What happens to a tree in the city when it dies?

This question, often over- looked, gets its due in a new study published in the journal One Earth. Yuan Yao, an assistant professor at Yale School of the Environment (YSE), with two postdocs from her lab—Kai Lan and Bingquan Zhang—explores how different methods of disposal either contribute to or mitigate climate change at the end of a tree’s life. “Every year there is a lot of urban tree waste generated,” says Lan. “Understanding the potential environmental benefits of utilizing this waste is critical.”

The research looks at ways to dispose of a tree beyond tossing it in a landfill or burning it—two methods that contribute to climate change by releasing greenhouse gases. Cities can, alternatively, create wood chips or commercial lumber from tree trunks; they can compost leaves; they can turn other leftover parts, like branches and needles, into biochar, a carbon-rich material with a range of uses, from water treatment to soil fertilization.

Yao and her colleagues used a tool known as life cycle assessment to determine the environmental effects of mixing different management approaches. What is the environmental outcome if, for instance, everything is sent to landfill? What if, instead, leaves are landfilled but trees are burned to create energy? What if leaves are composted and trees converted to mulch? Across five different scenarios, the researchers looked at contributions to both climate change and eutrophication (meaning an unhealthy overload of nutrients in nearby waterways).

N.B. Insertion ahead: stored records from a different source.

1. tetragonal CrN5Ti2Zr2 [I4/mmm, No. 139]: r²SCAN magnetic moment 0.29 μB/atom
2. orthorhombic AgAlBa4Zn2 [Pmm2, No. 25]: GAM (remark: doubtful: it includes the strain energy of another functional's geometry) energy of mixing from Ba4Zn3Al and Ba4Ag3Al in the Pmm2 structure -10.61 meV/atom
3. monoclinic ordered AlP0.8As0.2 [Cm, No. 8], Va_Al× (site 1 of 5), supercell of 50 atoms: vdW-DF2 (remark: doubtful: the run may have ended in a false, metastable or unconverged electronic or spin state) net spin moment of the cell 0.997 μB, largest spin moment on one atom 0.256 μB
4. tetragonal La2PbPd2 [P4/mbm, No. 127], Au_Pd, substituted fraction x = 1/12: GGA-PBEsol density of states within about 0.4 eV of the Fermi level 0.602 states/eV per atom
5. rhombohedral Au2Sn3 [R-3c, No. 167]: GGA-PBEsol volume 24.5 Å³/atom
6. stannite-type Cu2S4SnZn: GW (G0W0 from r²SCAN) calculated widest gap near the Fermi level 0.500 eV, calculated gap between filled and empty levels 0.500 eV
7. rhombohedral BiScTe3 [R3m, No. 160], two-dimensional structure, 2 layers thick: r²SCAN+D3(BJ) mean distance to the nearest neighbour 2.969 Å, height between the outermost atoms 17.38 Å, mean spacing of the layers 10.26 Å
8. rhombohedral BaCoLa2(11-20) [R-3m, No. 166], thickness t = 6.0 Å: vdW-DF2 density of states within about 0.2 eV of the Fermi level 1.237 states/eV per atom
9. WTiMo2S8 [P3m1], Cr substituting for Mo (site 1 of 2), 1 in 6: SevenNet-l3i5 (machine-learned potential) (remark: doubtful: it includes the strain energy of another functional's geometry) substitution energy 1.19 eV
10. tetragonal FrHgLiSe2(100) [I-4m2, No. 119], thickness t = 4.4 Å: GGA-PBEsol mean distance to the nearest neighbour 2.712 Å, distance between the film's outermost nuclei 6.228 Å, shortest distance between two atoms 2.441 Å
11. rhombohedral Co2LaRu(11-20) [R3m, No. 160], thickness t = 6.2 Å: GGA-PBEsol density of states within about 0.2 eV of the Fermi level 1.334 states/eV per atom, spin polarisation near the Fermi level -48.06 %, largest spin moment on one atom 1.396 μB
12. monoclinic ordered Mg0.375Zn0.625O [Pm, No. 6]: SevenNet-0 (machine-learned potential) volume 12.4 Å³/atom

They found that processing the trunks of dead trees into commercial lumber, or converting tree waste into biochar, are the two most environmentally friendly forms of utilization. Composting and mulching are also preferable to either landfill or incineration. Notably, the potential of these approaches varies by city and state, depending on the types of tree waste available.

The climate gains derived from these alternatives are sizable. Urban forest covers roughly 50 million hectares in the United States—about twice the size of Maryland. Converting all these trees, once dead, into something productive could reduce agricultural emissions. Cities tend to conjure the challenge of managing vast quantities of concrete and steel, plastic and paper. But “this study demonstrates the potential benefits of practicing circular economy principles with urban tree waste,” says Lan.